David assured me that he hadn't seen many hunters there during bow season. That evening I agreed to go with him. My son Rob took my daughter Nicole to my nephew's place while I went with David. I had no idea that this spur-of-the-moment hunt would soon turn into a life-changing experience.
AN ILLINOIS MONARCH
David and I arrived at our spot at around 2 p.m., and we walked a pretty good distance. We said our goodbyes and good lucks and split up. (David had a doe tag). I cut off the main path, and he went on to his stand farther into the timber. I scouted around a little and found an area that looked good. I ended up near an old dried-up creekbed with weeds about chest high. I found a place to sit on the ground and settled in for the evening.
During the first hour, I saw a few squirrels and a ground hog. Around 3:10 p.m., out of nowhere a doe came bursting up out of the creek bottom. I drew up my gun with the intention of shooting her when all of a sudden I spotted antlers down in the weeds. Needless to say, I turned my sights on whatever was about to appear. He finally stepped out from behind a big oak tree. Oh my gosh, what a buck!
I immediately noticed a very huge rack. I tried to focus on making the shot, and I put my sights on his right shoulder. He was quartering toward me as I fired. It all happened very quickly. I knew I had made a good 20-yard shot as the deer whirled around and fell back down the creek bank. I didn't hesitate to jump up and run to where I had watched him go down. I was ready for the second shot if need be.
As I slid down the bank of the creek to the fallen deer, all I could see was a white belly and a head full of antlers. I pulled his head from the twisted weeds. Then, as some might say, I became "unglued." I couldn't believe I had just shot a 200-class trophy.
PUBLIC LAND JACKPOT!
By the time I found David, I realized I hadn't even counted the buck's points, although I knew there were quite a few. David immediately asked me what I had shot. I told him the deer had to be at least a 200-class buck. He acted like he thought I was exaggerating. Later, when I lifted the buck's head for the second time, we were both amazed. We started to count the points. The monster had 23 points.
|GREG WILSON BUCK|
|Scorable Points:||21 (10R, 11L)||TOTAL LENGTH OF ABNORMAL POINTS: 52 3/8|
|Tip-To-Tip Spread:||17 2/8|
|Greatest Spread:||25 6/8|
|Inside Spread:||19 4/8|
|Main Beam||26 7/8||24 5/8||2 2/8|
|1st Point (G-1)||8 0/8||6 0/8||2 0/8|
|2nd Point (G-2)||11 4/8||10 1/8||1 3/8|
|3rd Point (G-3)||11 6/8||10 1/8||1 5/8|
|4th Point (G-4)||9 3/8||6 3/8||3 0/8|
|1st circ. (H-1)||5 5/8||5 5/8||--|
|2nd circ. (H-2)||4 3/8||4 6/8||3/8|
|3rd circ. (H-3)||4 4/8||4 3/8||1/8|
|4th circ. (H-4)||3 6/8||3 7/8||1/8|
|TOTALS:||85 6/8||75 7/8||10 7/8|
|Gross Typical Score:||181 1/8|
|Subtract side-to-side differences:||-10 7/8|
|Add abnormal points||+52 3/8|
|FINAL NET TYPICAL SCORE:||222 5/8|
|TAKEN BY: Greg Wilson, DATE: November 18, 2007, LOCATION: Montgomery County, Illinois |
Twenty-one of those points were scorable, while two others were broken off. After a lot of celebrating and a few high-fives, we shook hands and thanked the good Lord for such a perfect day. We loaded up and headed for town. I only wish my son and daughter had been there for the excitement.

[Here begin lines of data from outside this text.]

DFT results

At the BEEF-vdW on rescaled rev-vdW-DF2 geometries level, substitutional Al at the Co site 0.9 Å below the Co/Si-terminated CoSi(100) surface (Al relaxes off the site) (remark: the same calculation in rev-vdW-DF2 missed its lab check on pure metals) shows an E$_{segr}$ from a like site at 4.3 Å depth to this site (negative if exothermic) of -0.76 eV.
According to r2SCAN (VASP), Be_Al at the (111) intrinsic stacking fault in cubic AlSb (F-43m, #216) (charge -1) (remark: not checked against measurements; uncertain by about 0.005 eV from the potential step across the fault) has a dopant segregation energy at the site closest to the fault plane, taken from the side of the polar fault with the lower dopant energy, negative values meaning segregation is favored of 0.040 eV and a dopant segregation energy at the most favorable site near the fault, taken from the side of the polar fault with the lower dopant energy, negative values meaning segregation is favored of 0.018 eV.
According to PBEsol on r2SCAN geometries, Fe on Ga's site at the coherent twin boundary on (111) in GaSb (F-43m) (a rotation twin, charge 0) (remark: not checked against measurements) has an E$_{seg}$ at the site nearest the fault plane, negative for binding of -0.026 eV.
At the HSE06 on r2SCAN geometries level, In on Ga's site at the prismatic stacking fault on (11-20) in GaN (P63mc) (with a shift of 1/2[1-101], charge 0) (remark: not checked against measurements) shows an E$_{seg}$ at the site nearest the fault plane, negative for binding of -0.105 eV.
According to HSE06 on r2SCAN geometries (VASP), Ti on Si's site at the extrinsic stacking fault on (111) in Si (Fd-3m) (charge 0) (remark: not checked against measurements) has an E$_{seg}$ at the site nearest the fault plane, negative for binding of -0.029 eV and a segregation energy at the lowest-energy site near the fault (negative = bound) of -0.033 eV.
According to PBEsol on r2SCAN geometries, indium on a tantalum site at a coherent twin boundary (CTB) on (112) in cubic Ta (Im-3m, #229) (after sliding sideways from the ideal structure) (remark: not checked against measurements) has an E$_{seg}$ at the site nearest the fault plane, negative for binding of -0.060 eV.
At the r²SCAN level, Sb substituting for Cu at the unstable stacking fault for 1/2[1-10] slip on (110) in cubic Cu (Fm-3m, #225) (remark: not checked against measurements) shows an E$_{seg}$ at the site nearest the fault plane, negative for binding of -0.246 eV.
At the r2SCAN+rVV10 on rescaled rev-vdW-DF2 geometries level, one platinum atom incorporated on the nickel sublattice of NiAl at 1.4 Å below the aluminum-terminated (100) face (remark: the same calculation in rev-vdW-DF2 missed its lab check on pure metals) shows an E$_{segr}$ from a like site at 4.3 Å depth to this site (negative if exothermic) of -0.10 eV.
According to PBEsol on r2SCAN geometries, interstitial C at the coherent twin boundary on (111) in Pt (Fm-3m) (remark: not checked against measurements) has a segregation energy at the lowest-energy site in the fault (negative = bound) of -0.170 eV.
At the PBEsol on rescaled r2SCAN geometries (VASP) level, Si on Ge's site at the coherent twin boundary on (111) in Ge (Fd-3m) (charge 0) (remark: not checked against measurements) shows an E$_{seg}$ at the site nearest the fault plane, negative for binding of 0.009 eV and a segregation energy at the lowest-energy site near the fault (negative = bound) of -0.007 eV.
At the r²SCAN level, Zr_B at the (111) intrinsic stacking fault in cubic BN (F-43m, #216) (charge +1) (remark: not checked against measurements) shows a dopant segregation energy at the site closest to the fault plane, taken from the side of the polar fault with the lower dopant energy, negative values meaning segregation is favored of -0.749 eV.
According to HSE06 on r2SCAN geometries, the As vacancy at the intrinsic stacking fault on (111) in cubic AlAs (F-43m, #216) (charge +1) (remark: not checked against measurements) has a dopant segregation energy at the site closest to the fault plane, taken from the side of the polar fault with the lower dopant energy, negative values meaning segregation is favored of -0.010 eV.
At the BEEF-vdW on rescaled rev-vdW-DF2 geometries level, a single Mn_Mo defect on a site 2.3 Å under the stepped (321) surface of Mo (remark: the same calculation in rev-vdW-DF2 missed its lab check on pure metals; reference state: its moment differs between functionals, so its structure may too) shows an E$_{segr}$ from a like site at 4.0 Å depth to this site (negative if exothermic) of -0.03 eV.
According to BEEF-vdW on rescaled rev-vdW-DF2 geometries, a single Cl-for-Si substitution in the terminating Si plane of IrSi(011) (axes b < a < c, Cl relaxes off the site) (remark: the same calculation in rev-vdW-DF2 missed its lab check on pure metals; reference state: a whole plane shifted sideways, so it may depend on the slab's size) has an E$_{segr}$ from a like site at 4.5 Å depth to this site (negative if exothermic) of -3.12 eV.
According to BEEF-vdW on rescaled rev-vdW-DF2 geometries, one bromine atom incorporated on the niobium sublattice of NbSi$_2$ at 0.7 Å below the silicon-terminated (10-12) face (Br relaxes off the site) (remark: the same calculation in rev-vdW-DF2 missed its lab check on pure metals; a host atom moved far off its site; reference state: a host atom moved far off its site) has an E$_{segr}$ from a like site at 4.1 Å depth to this site (negative if exothermic) of -5.29 eV.
At the HSE06 on r2SCAN geometries level, Sb on In's site at the I2 stacking fault on (0001) in InN (P63mc) (charge 0) (remark: not checked against measurements; the reference site may not be converged; the charge may not stay on the guest) shows an E$_{seg}$ at the site nearest the fault plane, negative for binding of -0.016 eV and a segregation energy at the lowest-energy site near the fault (negative = bound) of -0.130 eV.
According to r²SCAN, Cd substituting for Nb at the unstable stacking fault for 1/2[1-11] slip on (110) in cubic Nb (Im-3m, #229) (remark: not checked against measurements) has an E$_{seg}$ at the site nearest the fault plane, negative for binding of 0.081 eV and a change in fault energy per 1% of sites, estimated for a dilute random solid solution of 14.1 mJ/m².
At the PBEsol on r2SCAN geometries level, Sc on Rh's site at the intrinsic stacking fault on (111) in Rh (Fm-3m) (remark: not checked against measurements) shows an E$_{seg}$ at the site nearest the fault plane, negative for binding of -0.212 eV.
According to r²SCAN, Pd substituting for Ru at the I1 intrinsic stacking fault on (0001) in hexagonal Ru (P6$_3$/mmc, #194) (remark: not checked against measurements; the reference site may not be converged) has an E$_{seg}$ at the site nearest the fault plane, negative for binding of -0.293 eV.
At the PBEsol on r2SCAN geometries level, niobium on an iridium site at a coherent twin boundary (CTB) on (111) in cubic Ir (Fm-3m, #225) (remark: not checked against measurements; the reference site may not be converged) shows an E$_{seg}$ at the site nearest the fault plane, negative for binding of -0.118 eV and a segregation energy at the lowest-energy site near the fault (negative = bound) of -0.156 eV.
At the r2SCAN (VASP) level, the Cu interstitial at SF(4,1) on (0001) in hexagonal SiC (P6$_3$mc, #186) (4H polytype, Zhdanov numbers counted towards the Si face, charge +1) (remark: not checked against measurements; uncertain by about 0.005 eV from the potential step across the fault) shows a ΔE$_{seg}$ (most stable site in or adjacent to the polar fault vs. the side where the guest is lower in energy, < 0 if bound) of 0.009 eV.
According to r²SCAN, antimony on a tellurium site at a coherent twin boundary (CTB) on (111) in cubic ZnTe (F-43m, #216) (a rotation twin, charge -1) (remark: not checked against measurements) has a dopant segregation energy at the site closest to the fault plane, taken from the side of the polar fault with the lower dopant energy, negative values meaning segregation is favored of 0.013 eV and a dopant segregation energy at the most favorable site near the fault, taken from the side of the polar fault with the lower dopant energy, negative values meaning segregation is favored of 0.000 eV.
According to r2SCAN (VASP), gallium on a scandium site at a coherent twin boundary (CTB) on (111) in cubic Al$_3$Sc (Pm-3m, #221) (a mirror twin) (remark: not checked against measurements) has an E$_{seg}$ at the site nearest the fault plane, negative for binding of -0.138 eV, a segregation energy at the lowest-energy site near the fault (negative = bound) of -0.171 eV and a change in the fault energy per 1% of sites (of the Sc sites, estimated for a dilute random solution) of -2.8 mJ/m².
At the HSE06 on r2SCAN geometries level, Ge substituting for Ga at the (110) antiphase boundary in cubic GaP (F-43m, #216) (after sliding sideways from the ideal structure, charge +1) (remark: not checked against measurements; the reference site may not be converged) shows an E$_{seg}$ at the site nearest the fault plane, negative for binding of -0.412 eV.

We arrived at my parents' house around 4 p.m. No one could believe the size of my buck! By the time everyone we knew had come by and talked, congratulated us, and taken many, many pictures, the time had slipped to around 11:30 p.m. After that, it was time for some supper and a little relaxing.
My public land monster gross-scored 230 non-typical inches and had a net score of 222 5/8. He was a basic 5x5 with a total of 11 abnormal points that added up to 52 3/8 inches. He had a 19 4/8-inch inside spread, and his gross typical score added up to 181 1/8 inches. He definitely was a mature buck -- probably either 4 1/2 or 5 1/2 years old. He field-dressed at 220 pounds. Not bad for an afternoon of hunting on public land!